Beirut- Fearing ISIS breaking through and taking over the two towns of Mare and Azaz, located near Turkish borders, the Syrian Opposition reported hundreds of civilians fleeing the area and leaving for Afrin which is predominated by Kurdish People’s Protection Units (YPG).
Turkey regards the YPG as an extension of the outlawed Kurdistan Workers Party (PKK), which has fought a three-decade insurgency for autonomy in Turkey’s largely Kurdish southeast. Washington considers the PKK a terrorist organization but backs the Syrian Kurdish forces in the fight against ISIS.
The YPG considers itself a democratic people’s army and conducts internal elections as a method of appointing officers. The group is primarily ethnic Kurdish, but it also recruits Arabs, Turks, and Westerners and has been partaking in the Syrian Civil War.
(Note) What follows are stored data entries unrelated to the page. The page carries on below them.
Cd2HfBr8 (I212121)
functional: ML-r²SCAN
electron effective mass: 2.33 m_e

Co (0001)/LiTaO3 (11−20)
functional: ML-r2SCAN+rVV10
remark: this method failed a lab check
work of separation: 1.48 J/m²

Ba2Cr2RhBi6 (C2/m)
functional: ML-r2SCAN+U
formation energy: -0.44 eV/atom

MnMoO3F2 (Cmcm)
functional: ML-r2SCAN+U
hole mass: 5.8 m_e

NbOI3 (C2)
functional: ML-GW (G0W0 from r2SCAN)
estimated band gap: 2.14 eV

tetragonal Ba4Sb2O (001)/cubic ZrO2 (111) junction
functional: ML-r2SCAN+rVV10 with HSE06 band edges
valence offset (film less substrate): 3.93 eV

Se32H30Y2Bi2O10 (P-1)
functional: ML-HSE06
estimated band gap: 0.84 eV

CsRb2GaCuBiF12 (P-1)
functional: ML-r²SCAN
formation energy: -2.65 eV/atom

orthorhombic perovskite NaMgF3 (010)/monoclinic BiS2 (10-1) junction
functional: ML-r2SCAN+rVV10 with HSE06 band edges
valence offset (film less substrate): -4.31 eV

YCoAl4 (Immm)
functional: ML-r²SCAN
estimated band gap: 0.00 eV

HgMnSe2 (Pna21), Cr on Mn's site, in the growth that favours it most
functional: ML-r2SCAN+rVV10 with HSE06 band edges
remark: further charges may be stable
formation energy with Fermi level in mid gap: 0.94 eV

BaRu2Br2 (Fddd)
functional: ML-r²SCAN
plasma frequency: 1.10 eV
# Output of a DFT surrogate for known or invented materials (not first-principles results)

Formula; Symmetry; Functional; Density [g/cm^3]
K2MgBr4; Cmmm; ML-r²SCAN+rVV10; 3.02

# Values estimated by a neural network for possibly hypothetical materials (not calculations)

* amorphous Si0.75Y0.16Al0.09O1.88: ML-r²SCAN+rVV10 (remark: a learned potential made the glass) Young's modulus 73 GPa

C6N6NiRbTl3 (P312, trigonal)
functional: ML-DFT-r2SCAN
predicted change in band gap per unit volumetric strain: 4.21 eV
ML estimates for possibly hypothetical materials (not simulated directly)

At the ML-r²SCAN+rVV10 level, LaMg2Ir2 in P-3m1 shows an elastic constant (C33) of 134 GPa.
At the ML-r2SCAN level, Hf3Pd4As4 in No. 121 shows an elastic constant (C33) of 187 GPa.
At the ML-r2SCAN level, Rh4Sr3Mg in No. 123 shows an elastic constant (C33) of 107 GPa.
At the ML-r²SCAN+rVV10 level, Ba7YSb2O2 in No. 139 shows an elastic constant (C33) of 62 GPa.
According to ML-r2SCAN, Sr3In in No. 123 has an elastic constant (C33) of 31 GPa.
According to ML-r2SCAN, Pd12In3Sb in No. 123 has an elastic constant (C33) of 191 GPa.
According to ML-r2SCAN, SePd2 in No. 164 has an elastic constant (C33) of 164 GPa.
According to ML-r2SCAN, CaPuPa2Al2O12 in No. 141 has an elastic constant (C33) of 297 GPa.
At the ML-r2SCAN level, KYTiO4 in No. 129 shows an elastic constant (C33) of 127 GPa.
At the ML-r2SCAN level, Ta3Al5Zn12Ag6Ir6 in No. 98 shows an elastic constant (C33) of 255 GPa.
At the ML-r2SCAN level, Y14Sc7Cu8Pt in No. 123 shows an elastic constant (C33) of 99 GPa.
At the ML-r²SCAN+rVV10 level, CaSiP2 in C2/c shows an elastic constant (C33) of 106 GPa.
At the ML-r2SCAN level, Zn5Ga4 in No. 139 shows an elastic constant (C33) of 96 GPa.
According to ML-r2SCAN, ZnYAgO3 in No. 11 has an elastic constant (C33) of 186 GPa.
According to ML-r²SCAN+rVV10, C8H20S2Ge2 in P-1 has an elastic constant (C33) of 14 GPa.
At the ML-r2SCAN level, La6TaSb2 in No. 189 shows an elastic constant (C33) of 72 GPa.
According to ML-r2SCAN, Sc8Mn2Zn2GaGe6 in P4/mmm has an elastic constant (C33) of 156 GPa.
At the ML-r²SCAN+rVV10 level, Pu2BiBTe2S3 in No. 59 shows an elastic constant (C33) of 67 GPa.
At the ML-r2SCAN level, Ca2MgF6 in P21/c shows an elastic constant (C33) of 85 GPa.
At the ML-r²SCAN+rVV10 level, BaGa2Te2S6 in No. 6 shows an elastic constant (C33) of 45 GPa.
At the ML-r²SCAN+rVV10 level, Li3SbS2 in No. 31 shows an elastic constant (C33) of 66 GPa.
At the ML-r2SCAN level, Ta2WPd in P4/mmm shows an elastic constant (C33) of 332 GPa.
According to ML-r2SCAN, Sr2PdCuN in No. 65 has an elastic constant (C33) of 148 GPa.
According to ML-r2SCAN, GaRh2Pd in No. 44 has an elastic constant (C33) of 302 GPa.
At the ML-r²SCAN+U level, Rb3Fe2F9 in No. 194 shows an elastic constant (C33) of 55 GPa.
At the ML-r²SCAN+rVV10 and r²SCAN level, Ca4NiTe5 in No. 160 shows an elastic constant (C33) of 42 GPa.
At the ML-r²SCAN+rVV10 level, ordered ZnTe0.2Se0.8 in No. 82 shows an elastic constant (C33) of 95 GPa.
According to ML-r2SCAN, Cu5Si in Cmmm has an elastic constant (C33) of 210 GPa.
According to ML-r2SCAN, SmGdZnPt in P2/m has an elastic constant (C33) of 105 GPa.
At the ML-r2SCAN level, Zn18Ge3PdAu2 in No. 8 shows an elastic constant (C33) of 131 GPa.
At the ML-r2SCAN level, K7Nb(SO4)6 in No. 148 shows an elastic constant (C33) of 41 GPa.
According to ML-r2SCAN, Mg2NiIrAl in P21/m has an elastic constant (C33) of 167 GPa.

# Estimates from a network trained on simulations for real and hypothetical materials (not simulated directly)

[ML-r²SCAN+U] Sr4Ti9V3O26 in P21/c: hole eff. mass = 16.6 m₀
[ML-r²SCAN with HSE06 band edges] Ba2Sc2Se5 in Ima2, missing scandium atom (remark: further charges may be stable): acceptor ionization energy (−/0) = 0.52 eV
[ML-r2SCAN] KSrBiMoO6(20-1) in P2_1/m: VBM depth below vacuum = 5.00 eV
[ML-r²SCAN+rVV10] Pd4PtZnI(111) in P4/mmm: surface energy = 1.16 J/m²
Neural-network predictions for materials that may not exist:

Calculations on Se8O23 [P2/c] with ML-HSE06 yield an estimated band gap of 3.17 eV.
Compound & Space group & System & Theory & Remark & Result \\
\hline
a-TaMgTiON (18.8 at.% Ta, 14.8 at.% Mg, 2.5 at.% Ti, 57.4 at.% O and 6.4 at.% N) & - & - & an ML model of a learned potential & - & mass per unit volume 5.95 g/cm3 \\
amorphous As25Si11Ge15S49 & - & - & ML-r2SCAN+D3 & a learned potential made the glass & ΔE$_{form}$ -0.26 eV per atom \\
P63mc CdSe(11-20) on P4mm BaTiO3(100) & - & - & ML-r2SCAN+rVV10 with HSE06 band edges & - & valence band lineup (CdSe measured from BaTiO$_3$) 1.92 eV \\
trigonal silicon ditelluride (SiTe$_2$) & P$\bar{3}$m1 & V$_\text{Te}$ migration, path: the easiest & ML-r2SCAN+rVV10 on a learned potential's paths & - & diffusion barrier 0.81 eV \\
hexagonal TiCrCuO$_4$ & P6$_3$ & titanium–copper anti-site defect pair, charge: 0 & ML-r2SCAN+U+rVV10 & - & formation energy of a close antisite pair 1.98 eV \\
orthorhombic Au$_3$Ge$_2$ & Cmcm & (1 1 0) face & ML-r2SCAN+rVV10 & - & WF 4.71 eV \\
monoclinic RuCuAl$_2$Li$_6$F$_{18}$ & Cm & - & ML-HSE & - & ε$_∞$ 2.13 \\
orthorhombic Pa$_2$SrN$_4$ & Cmcm & (1 1 1) face & ML-r2SCAN+rVV10 & - & surface energy σ 1.36 J/m² \\
Ba2Mg2Ge3MoPd5 & Cm & - & ML-r²SCAN & - & bulk modulus B 71 GPa \\
trigonal LiBa$_2$ & P$\bar{3}$m1 & - & ML-r2SCAN+rVV10 & - & bulk modulus B 9.1 GPa \\
F$\bar{4}$3m TiPtGe(110) with a Fdd2 TiP$_2$S$_6$(110) overlayer & - & - & ML-r2SCAN+rVV10 & this method failed a lab check & ideal work of separation (W$_{sep}$) 1.33 J/m² \\
rhombohedral Ni$_3$Y$_4$PbO$_{14}$ & R$\bar{3}$m & - & ML-HSE & - & estimated band gap 1.85 eV \\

Mare and Azaz are considered the Free Syrian Army’s strongholds in the Aleppo rural areas. Syrian Opposition leaders explained that the fear of ISIS taking over the two towns stems from terrorists escaping bombardment by the Kurdish militants backed by the U.S. – led coalition. ISIS terrorists will have nowhere else to escape.
Despite the intervention of Turkish artillery and the U.S.-led coalition air campaign, which are zeroing in on ISIS concentrations and supply routes, ISIS kept advancing and attacking Syrian Opposition locations near Turkish borders.
On the other hand, the Syrian Observatory for Human Rights revealed that 45 ISIS terrorists were reportedly killed by the U.S.-led coalition air bombardment and the fifth day of ongoing battles with Syrian Democratic Forces (SDF) in northern rural areas of Raqqa.
The SDF are an alliance of Kurdish, Arab, Assyrian, Armenian, Turkmen and Circassian militias fighting against ISIS and Al-Nusra Front in the Syrian Civil War.
The observatory pointed out that ISIS terrorists had roamed the streets of Raqqa distributing photos of U.S. soldiers fighting alongside the SDF, which was circulated by A.F.P, inciting the people against them.